AI Chip development is a good example. The investment we were making in our general-purpose CPU processors.
From the 1960s until the 2010s, engineering innovations that shrink transistors doubled the number of transistors on a single computer chip roughly every two years, a phenomenon known as Moore’s Law. Computer chips became millions of times faster and more efficient during this period.
The transistors used in today’s state-of-the-art chips are only a few atoms wide. But creating even smaller transistors makes engineering problems increasingly difficult or even impossible to solve, causing the semiconductor industry’s capital expenditures and talent costs to grow at an unsustainable rate. As a result, Moore’s Law is slowing—that is, the time it takes to double transistor density is growing longer. The costs of continuing Moore’s Law are justified only because it enables continuing chip improvements, such as transistor efficiency, transistor speed, and the ability to include more specialized circuits in the same chip.

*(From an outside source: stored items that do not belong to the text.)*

Predictions of a model fitted to DFT for known or invented materials (not simulated directly):

| crystal | space group | method | result |
|---|---|---|---|
| Ba₂Zn₂Bi₂O | P6₃/mmc, hexagonal | ML-DFT (r2SCAN) | K/G 1.60 |
| Y5Os2Si2Sb2O3Br | Amm2 | ML-r²SCAN+rVV10 | energy of cohesion 6.30 eV/atom |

Estimates from a network trained on simulations for known or invented materials:

Calculations on Ti in Cu at 700 K with ML-DFT-r2SCAN yield a grain-boundary segregation free energy ΔG_seg of -0.43 eV.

Output of a DFT surrogate for known or invented materials (not calculations).

HgCs2SiTe4 [#121]
functional: ML-r²SCAN and r²SCAN+rVV10
ion-clamped dielectric constant: 6.3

Values estimated by a neural network for known or invented materials (not calculations)

With ML-RPBE, we obtain for the (10$\bar{1}$1) Li$_2$YMnSe$_4$ surface (No. 147) a H adsorption energy (RPBE) of 0.2 eV.

With ML-r2SCAN meta-GGA, we obtain for the (0 0 1) CaAu$_8$Ga$_4$ surface (No. 139) a workfunction of 4.5 eV.

Calculations on the Au host with Tc solute at T = 800 K with ML-r2SCAN meta-GGA yield a free energy change per solute atom on segregation from the bulk to grain boundaries of -0.1 eV.

With ML-r2SCAN+U, we obtain for Li$_3$Mn$_2$O$_5$ (No. 2) (remark: without LO-TO splitting) a highest Γ-point phonon frequency of 651 cm-1.

Calculations on the (11-1) surface of InAl31Sb16P16 (C2) with ML-r2SCAN meta-GGA yield a specific surface energy of 0.8 J/m^2.

Calculations on the VS$_2$–1L-ZrS$_3$ interface with ML-r2SCAN+rVV10 with HSE06 band edges (remark: this method failed a lab check) yield a Schottky barrier height for electrons of 0.9 eV.

With ML-r2SCAN+D4, we obtain for La$_4$AsP$_2$N (No. 5) a predicted VBM–CBM gap of 0.3 eV.

With ML-r2SCAN meta-GGA, we obtain for Ti$_7$CrPC$_4$ (No. 166) a compression modulus of 168 GPa.

Calculations on Rb$_3$Ag$_7$ (No. 65) with ML-r2SCAN meta-GGA yield an electrical resistivity at 300 K of 25 micro-ohm cm.

With ML-HSE06 hybrid DFT, we obtain for HgIn4Ge4Si5As6 (Cc) a predicted VBM–CBM gap of 0.8 eV.

Calculations on MgSb$_2$Se$_4$ (No. 12) with ML-r2SCAN meta-GGA yield a formation energy of -0.6 eV atom⁻¹.

Calculations on the TaGaTe$_4$ homobilayer with ML-r2SCAN+rVV10 (remark: this method failed a lab check) yield a reversible work of separation per unit interface area of 0.32 J/m^2.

orthorhombic Ac1 Ge1 [Pnma]
functional: ML-r2SCAN meta-GGA
DOS at EF: 0.580 per eV per atom

CaRhSb2 [P4/nmm]
functional: ML-r2SCAN meta-GGA
imaginary part of the interband dielectric function at 0.5 eV: 48

tetragonal Br4 Cd1 Co1 [I4₁/amd]
functional: ML-r²SCAN+U+rVV10 shifted to the HSE06 gap
zero-frequency electronic refractive index: 1.91

LaZrTi2Sb2 [P4mm]
functional: ML-r2SCAN meta-GGA
lowest plasmon excitation energy: 15.1 eV

rhombohedral Gd1 K1 Te2 [R3m], calculated at 300 K
functional: ML-r2SCAN meta-GGA
lattice thermal conductivity along the c axis: 1.62 W m-1 K-1

orthorhombic ordered Sn₀.₂₅Ge₀.₇₅O₂ [Immm], substitutional Cl on the O site (Cl_O), at the chemical potential limit most favorable to the defect
functional: ML-r²SCAN with HSE06 band edges
remark: further charges may be stable
E_f(q = +1, EF = E_VBM): 0.20 eV

K2Na4Be2O5 [P42/mnm]
functional: ML-r²SCAN + spin-orbit coupling
r2SCAN Eg w/ SOC: 2.99 eV

hexagonal Ca2 Pt1 W4 Zn3 [P6̄m2]
functional: ML-r2SCAN meta-GGA
imaginary part of the interband dielectric function at 1.25 eV: 27.4

tetragonal Fe5 Si1 Sr2 [I4/mcm]
functional: ML-r2SCAN meta-GGA
spontaneous magnetization: 0.820 T

BiCuS₂ (001)/GdTaO₄ (001), coincidence cell 3
functional: ML-r²SCAN+rVV10
minimum interfacial distance: 2.07 Å

cubic Al1 Ru1 Zr6 [Pm3̄]
functional: ML-r2SCAN meta-GGA
total DOS at the Fermi energy calculated with SOC: 1.12 per eV per atom

tetragonal Ir2 La1 Sr1 Ta1 [I4̄m2]
functional: ML-r2SCAN meta-GGA
spectral reflectance R(λ) at 450 nm: 42.8 %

Neural-network predictions (not first-principles results):

ML-r²SCAN with HSE06's shift run on amorphous Sb32As29Te39 (remark: a learned potential made the glass; this method failed a lab check) finished: predicted Tauc gap = 0.5 eV
ML-r2SCAN run on amorphous BiGeSe (atomic ratio Bi:Ge:Se = 27:29:44) (remark: a learned potential made the glass) finished: DC dielectric constant = 25
ML-r²SCAN with HSE06 band edges run on ZnS in P3m1, O on S's site (remark: further charges may be stable) finished: (+1/0) thermodynamic transition level above the valence band edge = 0.0 eV
ML-r²SCAN with HSE06 band edges run on Ba2Mg(BO3)2 in R-3m, H on O's site, in the growth that favours it most (remark: further charges may be stable) finished: formation energy with the Fermi level at midgap = 1.9 eV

Learned estimates of DFT results for known or invented materials (not first-principles results)

With ML-DFT (r2SCAN), we obtain for In2SnO5 (space group Pnma) (at 300 K) an isotopically pure lattice thermal conductivity of 2.5 W/m-K.
With ML-r²SCAN+rVV10, we obtain for AsCa3Cl3 (space group Pm-3m) (temp. 300 K) an isotopically pure lattice thermal conductivity of 4 W/m-K.
Calculations on K2MnO6S2 (space group R-3m) (temp. 300 K) with ML-r²SCAN+U yield an isotopically pure lattice thermal conductivity of 1.4 W/m-K.
With ML-DFT (r2SCAN), we obtain for Tl2BaSiSe2S2 (space group C2) an average LTC at room temperature excluding isotope scattering, from r2SCAN Boltzmann transport calculations of 0.4 W/m-K.
With ML-DFT (r2SCAN), we obtain for AgClO4Pb4 (space group P1) (temperature: 300) an average LTC at room temperature excluding isotope scattering, from r2SCAN Boltzmann transport calculations of 0.9 W/m-K.
With ML-DFT (r2SCAN), we obtain for AsGeInO6 (space group P-31c) (temp. 300 K) an isotopically pure lattice thermal conductivity of 18 W/m-K.
With ML-DFT (r2SCAN), we obtain for AlBeLiS4Zn (space group Pc) (temp. 300 K) an isotopically pure lattice thermal conductivity of 15 W/m-K.
With ML-DFT (r2SCAN), we obtain for GeO2Zn (space group Pna2_1) an average LTC at room temperature excluding isotope scattering, from r2SCAN Boltzmann transport calculations of 6 W/m-K.
With ML-DFT (r2SCAN), we obtain for Ag2OSSnTe (space group C2) an average LTC at room temperature excluding isotope scattering, from r2SCAN Boltzmann transport calculations of 0.5 W/m-K.
With ML-r²SCAN+U, we obtain for O9Sc2V4 (space group P2/c) (temp. 300 K) an isotopically pure lattice thermal conductivity of 9 W/m-K.
Calculations on Be4O7Zn3 (space group Cm) (temp. 300 K) with ML-r²SCAN+rVV10 yield an isotopically pure lattice thermal conductivity of 26 W/m-K.
Calculations on CuHo3S7Si (space group C2) with ML-DFT (r2SCAN) yield an average LTC at room temperature excluding isotope scattering, from r2SCAN Boltzmann transport calculations of 1.7 W/m-K.
Calculations on Na2O3Re (space group P2_1/m) (temp. 300 K) with ML-DFT (r2SCAN) yield an isotopically pure lattice thermal conductivity of 5 W/m-K.
With ML-r²SCAN+rVV10, we obtain for BiCuNiSe3 (space group P2_12_12_1) (temperature: 300) an average LTC at room temperature excluding isotope scattering, from r2SCAN Boltzmann transport calculations of 1.5 W/m-K.
With ML-r²SCAN+rVV10, we obtain for CaCl4Fr2 (space group P6_3/m) (temp. 300 K) an isotopically pure lattice thermal conductivity of 0.5 W/m-K.
With ML-DFT (r2SCAN), we obtain for Mg2As2O5 (space group P-1) an average LTC at room temperature excluding isotope scattering, from r2SCAN Boltzmann transport calculations of 7 W/m-K.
Neural-network predictions (not calculations):

C6H4B2O4 (No. 63)
functional: ML-DFT-r2SCAN
ΔE_f: -0.76 eV per atom

RuIn32Ge7P24 (No. 1)
functional: ML-HSEsol
ΔE_f: -0.18 eV per atom

HgMnSbBr (No. 10)
functional: ML-r2SCAN+rVV10
ΔE_f: -0.40 eV per atom

CuNi2O3 (No. 67)
functional: ML-r2SCAN+U
ΔE_f: -1.04 eV per atom

Ba8Bi4ScAl3S24 (No. 139)
functional: ML-DFT-r2SCAN
ΔE_f: -1.50 eV per atom

Ca3Nb8Ru6C12 (No. 139)
functional: ML-DFT-r2SCAN
ΔE_f: -0.35 eV per atom

Au7Pb4Sb (Pnnm)
functional: ML-DFT-r2SCAN
ΔE_f: -0.05 eV per atom

Sr3TeO6 (No. 8)
functional: ML-r2SCAN+rVV10
ΔE_f: -2.58 eV per atom

Ba2HfSe4 (No. 55)
functional: ML-r2SCAN+rVV10
ΔE_f: -2.00 eV per atom

Y7Lu8ScC12 (P21)
functional: ML-r2SCAN+rVV10
ΔE_f: -0.50 eV per atom

SrMgCo2F8 (No. 10)
functional: ML-r2SCAN+U
ΔE_f: -3.14 eV per atom

K3MnRh3S8 (No. 166)
functional: ML-DFT-r2SCAN
ΔE_f: -0.94 eV per atom

Ho4NiZn3 (P4/mmm)
functional: ML-DFT-r2SCAN
ΔE_f: -0.39 eV per atom

Hf3Nb4Zn3Si2 (No. 123)
functional: ML-DFT-r2SCAN
ΔE_f: -0.36 eV per atom

KLiInI3 (No. 11)
functional: ML-r2SCAN+rVV10
ΔE_f: -1.15 eV per atom

BaYPuTe3 (P3m1)
functional: ML-DFT-r2SCAN
ΔE_f: -1.71 eV per atom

Predictions of a model fitted to DFT:

ML-r²SCAN gives orthorhombic HfCrSb (Pnma, orthorhombic) an imaginary part of the interband dielectric function at 0.5 eV of 36.0.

MnBi6Si2Se14 (P3) by ML-r2SCAN meta-GGA => volume dependence of the magnetic moment, ∂ln m/∂ln V 0.04
Sr2AgGe3 (P-6m2) by ML-r2SCAN meta-GGA => luminous transmittance of a 10 nm thick film 28.6 %
Zn6Ca2Ba (P6/mmm) by ML-r2SCAN meta-GGA => C11 74 GPa
Cd3ZnTe3Se (I4/m) by ML-r2SCAN+rVV10 => Young's modulus 37.9 GPa
PdGa2ZnAl5LaSr3 (Pm) by ML-r2SCAN meta-GGA => E_coh 3.45 eV atom⁻¹
SnBa2Te4 (Ama2) by ML-r2SCAN+rVV10 shifted to the HSE06 gap => refractive index in the long-wavelength limit 2.69
GaSr3Ge2 (Cm) by ML-r2SCAN meta-GGA => imaginary dielectric function ε2 (interband only) at 2 eV 13.5
FeNaLi4O6 (C2) by ML-r2SCAN with spin–orbit coupling => spin-orbit-induced spin splitting in the valence band 0.86 meV
AuZn2SbO6 (Cccm) by ML-r2SCAN+rVV10 shifted to the HSE06 gap => refractive index in the long-wavelength limit 2.13
Pd2HfMg2 (Cmmm) by ML-r2SCAN meta-GGA => maximum plasma frequency 6.12 eV
BTeS (P1) by ML-r2SCAN+rVV10 and r2SCAN => polaron binding energy Ep (holes) 10.1 meV
Ca2SiSe4 (I4/mmm), Va_Ca, at the chemical potential limit most favorable to the defect by ML-r2SCAN with HSE06 band edges (remark: further charges may be stable) => energy of formation for net charge +2 with the electron chemical potential at the VBM 1.05 eV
Estimates, from a fitted model

For each compound: ML-estimated Young's modulus [GPa]; ML-estimated mean atomic volume [Å³]; ML-estimated highest Raman-active frequency [cm⁻¹]; ML-estimated enthalpy of formation [eV/atom]; ML-estimated total thermal conductivity [W/mK]
Ti₄NiZn₂ (space group I4/mcm, No. 140) | 150 15.47 340 -0.28 9.9
Co3Ge | 180 11.36 270 -0.13 25.4
Sc₀.₉₇Zr₀.₀₃ | 76 25.0 230 -0.14 14.2
Ti₀.₆₅Ta₀.₀₉₃₅Nb₀.₀₁₆₅V₀.₂₄C | 470 10.20 730 -0.85 20.3
Li₀.₉₅Ag₀.₀₅ | 11 20.5 350 0.00 59
C₅H₁₆Pt | 15 8.73 3400 -0.07 2.62
Bi₀.₇₃Sb₁.₂₇Te₃ | 49 32.5 150 -0.13 1.20
Lu₃NbBi₂O₁₀ | 150 13.55 780 -2.86 0.92
GaO | 100 14.67 630 -1.99 20.1
Ca₁.₉₂Ba₀.₀₈P₂S₆ (space group P2₁/c, No. 14) | 48 22.2 600 -1.30 1.28
TaV₂W | 160 15.40 290 -0.06 44.1
Ti₃Si₀.₂₆Ge₀.₇₄C₂ | 320 12.20 680 -0.90 33.6
Hf₀.₃Nb₀.₇B₂ | 547 9.16 830 -0.84 81
MoZrSi0.5Al0.5 | 250 17.05 430 -0.61 9.8
Ti₀.₈₅V₀.₁₅C | 470 10.22 700 -0.90 30.7
Pt₀.₃Fe₀.₇ (space group Fm-3m, No. 225) | 140 13.75 250 -0.13 28.0
Mn₆Pt₁₆Si₇ | 180 14.64 350 -0.65 9.2
CsYF₄ (space group I4₁/a, No. 88) | 46 18.76 430 -3.97 1.98
chromium(III) arsenate | 170 11.32 940 -1.83 8.7
Ta4.98Nb0.02B6 | 541 10.62 750 -0.81 65
V₀.₉₆In₀.₀₄ | 120 14.09 310 -0.03 18.1
tribasic sodium phosphate | 71 12.43 1100 -2.51 2.47
NbC₀.₉₃₅₁B₀.₀₂₈₉ | 470 11.06 610 -0.72 57
europium disilicate | 150 12.97 980 -3.37 4.99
Pd3IrNi4 [I4/mmm, #139] by ML-r²SCAN -> lowest free-carrier plasma energy 4.72 eV
Ca4SbAs [P4/mmm, #123] by ML-r2SCAN+rVV10 -> lowest free-carrier plasma energy 2.83 eV
FeNi2Ge3 [Cmmm, #65] by ML-r²SCAN -> lowest free-carrier plasma energy 2.44 eV
Ga2Mg6Ca [R-3m, #166] by ML-r²SCAN -> lowest free-carrier plasma energy 4.71 eV
Co3Mo [P-6m2, #187] by ML-r²SCAN -> lowest free-carrier plasma energy 2.93 eV
Al9Au2Na3 [Immm, #71] by ML-r²SCAN -> lowest free-carrier plasma energy 3.45 eV
Sc4PS3 [I4/mmm] by ML-r²SCAN -> lowest free-carrier plasma energy 4.50 eV
RhAgCuNbTb [C2, #5] by ML-r²SCAN -> lowest free-carrier plasma energy 2.54 eV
Sb [R-3m], La at infinite dilution by ML-r²SCAN+rVV10 -> solution enthalpy referenced to the pure solute element -1.26 eV
Nb-Ru-Zn compound Nb2Ru4Zn3 [P-3m1], (01-13)-oriented surface by ML-RPBE -> adsorption energy of CO calculated with the RPBE functional -1.88 eV
glassy Sb0.52Ge0.27Ga0.16Al0.05 by ML-r²SCAN+D3 (remark: a learned potential made the glass) -> energy of formation per atom -0.17 eV atom⁻¹
Lu3In/a-HfSiO4 by ML-DFT (r2SCAN) (remark: a learned potential made the glass; this method failed a lab check) -> WF_eff 3.70 eV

Formula; Functional; Rigid work of separation [J m⁻²]
1L-GaSe supported on TiN(100); ML-r2SCAN+rVV10; 0.59
1L-antimonene supported on NbN(100); ML-r2SCAN+rVV10; 1.39
monolayer GaSe on Fe(110); ML-r2SCAN+rVV10; 1.07
monolayer SnSe on Fe(110); ML-r2SCAN+rVV10; 3.10
1L-SnS2 supported on Ag(110); ML-r2SCAN+rVV10; 0.93
monolayer Bi2Te3 on 1T-TaSe2; ML-r2SCAN+rVV10; 0.27
1L-GeS supported on HfTe2; ML-r2SCAN+rVV10; 0.27
1L-WSe2 supported on NiAl(110); ML-r2SCAN+rVV10; 0.57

Al2GaGdO6 (001) surface (P21/m) by ML-r2SCAN → ΔE_CO* (r2SCAN) -0.58 eV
# Approximate values from a learned model

## V₃Al₄Y₂O₁₅ (P1̄, triclinic)
ML-r²SCAN results
E_form: -3.19 eV atom⁻¹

Output of a DFT surrogate for known or invented materials:

- orthorhombic SrTiH₅ (Pnma): ML-r2SCAN meta-GGA predicted band gap 0.08 eV
- tetragonal Ba₃SrCa₁₆Te₂₀ (I4/mmm): ML-r2SCAN meta-GGA predicted band gap 1.83 eV
- SiGe (Ge content 81.25%)/SiGe (Ge content 25%) heterojunction on Si₀.₅Ge₀.₅(001): ML-HSE06+SOC (remark: this method failed a lab check) hole barrier from the first layer into the second 0.48 eV
- LaIrCu (Pnma): ML-r2SCAN meta-GGA plasma frequency 2.92 eV
- Tl(10-10)/single-layer GaS contact: ML-r2SCAN+rVV10 unrelaxed work of separation 0.29 J/m²
- orthorhombic GaVSe₂ (Pmna): ML-r2SCAN+rVV10 plasma frequency 1.35 eV
- tetragonal Pa₃Ag₇Au₂ (P4/mmm): ML-r2SCAN+rVV10 energy of formation -0.08 eV/atom
- hexagonal yttrium scandate (YScO₃) (P6₃cm): ML-HSE06, on the structure from r2SCAN electronic permittivity 3.74
- trigonal Sc₃C₂ (P3m1): ML-HSE06 hybrid DFT predicted band gap 0.00 eV
- β-AlIn0.25Ga0.75O3/β-Al1.5Ga0.5O3 on β-AlIn0.5Ga0.5O3(010): an ML model of a dielectric-dependent hybrid+SOC (remark: this method failed a lab check) hole barrier from the first layer into the second 0.06 eV
- triclinic Rb₄CuGe₂O₇ (01-1) surface (P-1), from the bulk band edges: ML-HSE06 hybrid DFT ionization energy 4.75 eV
- monoclinic P₂Te₂O₉ (Cc), substitutional chlorine impurity at the oxygen site (Cl_O), in the growth that favours it most: ML-r2SCAN with HSE06 band edges (remark: further charges may be stable) formation energy with Fermi level in mid gap 1.66 eV
- SmFeGa4 (Pmma): ML-r2SCAN meta-GGA shear modulus 53 GPa
- orthorhombic Si₂Sn₃Ge₃Se₁₀ (F222): ML-r2SCAN and r2SCAN+rVV10 electronic permittivity 10.7
- Sr0.5Pb0.5SnO3/SrSnO3 on LaScO3(001): an ML model of a dielectric-dependent hybrid+SOC (remark: this method failed a lab check) hole barrier from the first layer into the second 1.10 eV
- AlGaAs (Al content 37.5%)/GaAs heterojunction on InP(001): ML-HSE06+SOC (remark: this method failed a lab check) electron barrier from the first layer into the second -0.33 eV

Values estimated by a neural network for materials that may not exist.

[ML-r²SCAN+rVV10] amorphous Mg19Te50Se31 (remark: a learned potential made the glass): Young's modulus = 24.1 GPa
[ML-r²SCAN+rVV10] ML WSe2/1T-TaSe2: unrelaxed work of separation = 0.30 J/m²
[ML-HSE06] Ba2MoTa2GeO12 in P3: static permittivity = 15.6
[ML-r2SCAN] a-SiO2/a-HfO2 interface with B–Hg oxide interlayer (cation ratio 50:50) (remark: a learned potential made the glass; this method failed a lab check; the HfO2 is largely crystalline): threshold shift = -0.678 V
[ML-HSE06] AgCrO2 in R3m: electronic permittivity = 5.93
[an ML model of a dielectric-dependent hybrid + SOC] BiAl0.75Sc0.25O3/KNbO3 on AgNbO3(001) (remark: this method failed a lab check): hole barrier from the first layer into the second = 0.63 eV
[ML-r²SCAN with HSE06 band edges] Ni5Ga3 on a Si (100) substrate, with segregated Pt (remark: this method failed a lab check): electron barrier = 0.64 eV
[ML-r²SCAN+rVV10] ZrTe3 (10-1) (P2_1/m)/HfO2 (010) (Pbca) (remark: this method failed a lab check): work of separation = 0.58 J/m²
[ML-r²SCAN+U+rVV10] Ca8BePd3O12 in R-3 (remark: without LO-TO splitting): top optical phonon = 713 cm-1
[ML-r2SCAN] LiSi2BO6 in P2_1, silicon–lithium anti-site defect pair, charge: 0: energy to exchange two nearby atoms = 4.65 eV
[ML-r²SCAN+rVV10 with HSE06 band edges] SrSi6N8 (100) (Imm2)/SnF4 (001) (I4/mmm) heterojunction: valence offset (film less substrate) = 3.89 eV
[an ML model of the study of adsorption in HSE06 (starting from r²SCAN's structures)] Cr32Ni3Al (110) surface in P4mm: adsorption energy of CO by HSE06 = -2.28 eV
[ML-r2SCAN] CaMg3Ti4O12 in R3: hole mass = 5.4 m_e
[ML-r²SCAN+rVV10] Y3ErIn4As4 in P2/m: plasma frequency = 3.44 eV
[ML-r²SCAN with HSE06 band edges] ZnRh2O4 in Fd-3m, Cu on Rh's site, in the growth that favours it most (remark: further charges may be stable): formation energy with Fermi level in mid gap = 0.38 eV
[ML-PBEsol+U] Ra3CaIrO6 in R-3c (remark: without LO-TO splitting): top optical phonon = 562 cm-1
[ML-r2SCAN] Ta7In2MoN6 in Cmce: predicted band gap = 0.00 eV
[ML-HSE06] NaLiCaCl4 in Imma: predicted band gap = 6.73 eV
[ML-r²SCAN+rVV10] GeAsSe (001) (Pnna)/B6P (10-11) (R-3m), coincidence cell 2 (remark: this method failed a lab check): work of separation = 1.31 J/m²
[ML-r2SCAN] amorphous Si82Sr11Al7 oxide (remark: a learned potential made the glass): static dielectric constant = 5.14
[ML-r²SCAN with HSE06 band edges] LaC2 on a GaN (0001) substrate (remark: this method failed a lab check): electron barrier = 0.40 eV
[ML-r²SCAN+rVV10] corundum-structured Ga2O3 (0001) with an Ir (001) overlayer (remark: this method failed a lab check): work of separation = 1.63 J/m²
[ML-r²SCAN+rVV10] YNI bilayer (remark: this method failed a lab check): work of separation = 0.233 J/m²
[ML-r²SCAN with HSE06 band edges] Ba10Ca3La4Nb2As16 in P-1, Ba antisite on the Ca site (Ba_{Ca}), Δμ at the growth limit of lowest defect ΔHf (remark: further charges may be stable): formation energy with Fermi level in mid gap = 0.24 eV
[ML-HSE06] La2CI2 in P-3m1: predicted band gap = 1.03 eV
[ML-r2SCAN] Ra6Ga3Ge3N11 in Cm (remark: without LO-TO splitting): top optical phonon = 743 cm-1
[ML-r²SCAN+rVV10] MgBe2S3 in P2/m: bulk modulus = 80 GPa
[ML-r²SCAN with HSE06 band edges] Cu3In2GaSe6 in C2, Zn on Cu's site (remark: further charges may be stable): transition level above valence band (+1/0) = 0.93 eV
[ML-r2SCAN] Ba5As3O12 in P2_1/c: energy of formation = -2.47 eV/atom
[ML-r²SCAN+rVV10] BiTeSe in C2/m, (100) surface, from the bulk band edges: ionization energy = 4.98 eV
[ML-HSEsol] BaPbGe2S6 in Pmn2_1: electronic permittivity = 5.65
[ML-r²SCAN+rVV10 with HSE06 band edges] FeRh (110) (Pm-3m) on a ScPO4 (110) (I4_1/amd) substrate (remark: this method failed a lab check): electron barrier = 2.10 eV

Estimates, from a fitted model

For each compound: ML-estimated static dielectric constant; ML-estimated formation enthalpy per atom [eV per atom]; ML-estimated highest optical mode frequency [cm⁻¹]; ML-estimated electronic dielectric constant; ML-estimated melting point [K]
Ca₀.₈₄Sr₀.₁₆MnO₃, 37, -2.58, 730, 7.1, 1924
SmSbO₃, 16, -2.69, 670, 4.6, 1501
KAs₂H₅O₆, 5.8, -1.27, 2100, 2.6, 534
BaSiSnO5, 11, -2.84, 1000, 3.2, 1901
Sr₂BeGe₂O₇, 9, -2.72, 960, 2.9, 1823
Ta₃Al₂H₁₂N₃O₁₂, 9, -1.74, 2800, 3.4, 976
Ga₀.₈₉Fe₁.₁₁S₃, 12, -0.73, 420, 8.0, 1205
Ba₁.₃₃Sr₀.₆₇SnO₄, 18, -2.76, 690, 3.9, 2166
TaInS4, 25, -0.90, 400, 9, 1290
MgTeO₄, 10, -1.88, 810, 3.5, 1621
Ba0.6Sr1.4NbInLa0.036O6.05, 28, -2.95, 800, 4.3, 2161
Ni₀.₅₈Fe₀.₄₂O (Fm3̄m), 14, -1.37, 460, 5.3, 1807
HoTiV₀.₁Ta₀.₉O₆, 26, -3.41, 870, 4.7, 1970
Cl₄N₅ (P2₁/c), 4.0, 0.25, 1400, 3.1, 209
HS₂Br₂NO₄, 5.8, -0.58, 2400, 3.4, 344
PrSmReO5, 22, -3.05, 750, 5.1, 2140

# Predictions of a model fitted to DFT for possibly hypothetical materials (not simulated directly)

At the ML-r2SCAN level, PdMn4Au3 (C2/m, no. 12) shows a permittivity at 633 nm (ε1) of -1.1.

The economies of scale historically favoring general-purpose chips like central processing units have been upset by rising demand for specialized applications like AI and the slowing of Moore’s Law-driven CPU improvements. Accordingly, specialized AI chips are taking market share from CPU.
AI chips include graphics processing units (GPUs), field-programmable gate arrays (FPGAs), and application-specific integrated circuits (ASICs) that are specialized for AI. General-purpose chips like central processing units (CPUs) can also be used for some simpler AI tasks, but CPUs are becoming less and less useful as AI advances.
Like general-purpose CPUs, AI chips gain speed and efficiency (that is, they are able to complete more computations per unit of energy consumed) by incorporating huge numbers of smaller and smaller transistors, which run faster and consume less energy than larger transistors. But unlike CPUs, AI chips also have other, AI-optimized design features. These features dramatically accelerate the identical, predictable, independent calculations required by AI algorithms.
They include executing a large number of calculations in parallel rather than sequentially, as in CPUs; calculating numbers with low precision in a way that successfully implements AI algorithms but reduces the number of transistors needed for the same calculation; speeding up memory access by, for example, storing an entire AI algorithm in a single AI chip; and using programming languages built specifically to efficiently translate AI computer code for execution on an AI chip.
Different types of AI chips are useful for different tasks. GPUs are most often used for initially developing and refining AI algorithms; this process is known as “training.” FPGAs are mostly used to apply trained AI algorithms to real-world data inputs; this is often called “inference.” ASICs can be designed for either training or inference.
Because of their unique features, AI chips are tens or even thousands of times faster and more efficient than CPUs for training and inference of AI algorithms. State-of-the-art AI chips are also dramatically more cost-effective than state-of-the-art CPUs as a result of their greater efficiency for AI algorithms. An AI chip a thousand times as efficient as a CPU provides an improvement equivalent to 26 years of Moore’s Law-driven CPU improvements.
Cutting-edge AI systems require not only AI-specific chips, but state-of-the-art AI chips. Older AI chips—with their larger, slower, and more power-hungry transistors—incur huge energy consumption costs that quickly balloon to unaffordable levels. Because of this, using older AI chips today means overall costs and slowdowns at least an order of magnitude greater than for state-of-the-art AI chips.
These cost and speed dynamics make it virtually impossible to develop and deploy cutting-edge AI algorithms without state-of-the-art AI chips. Even with state-of-the-art AI chips, training an AI algorithm can cost tens of millions of U.S. dollars and take weeks to complete. In fact, at top AI labs, a large portion of total spending is on AI-related computing. With general-purpose chips like CPUs or even older AI chips, this training would take substantially longer to complete and cost orders of magnitude more, making staying at the research and deployment frontier virtually impossible. Similarly, performing inference using less advanced or less specialized chips could involve similar cost overruns and take orders of magnitude longer.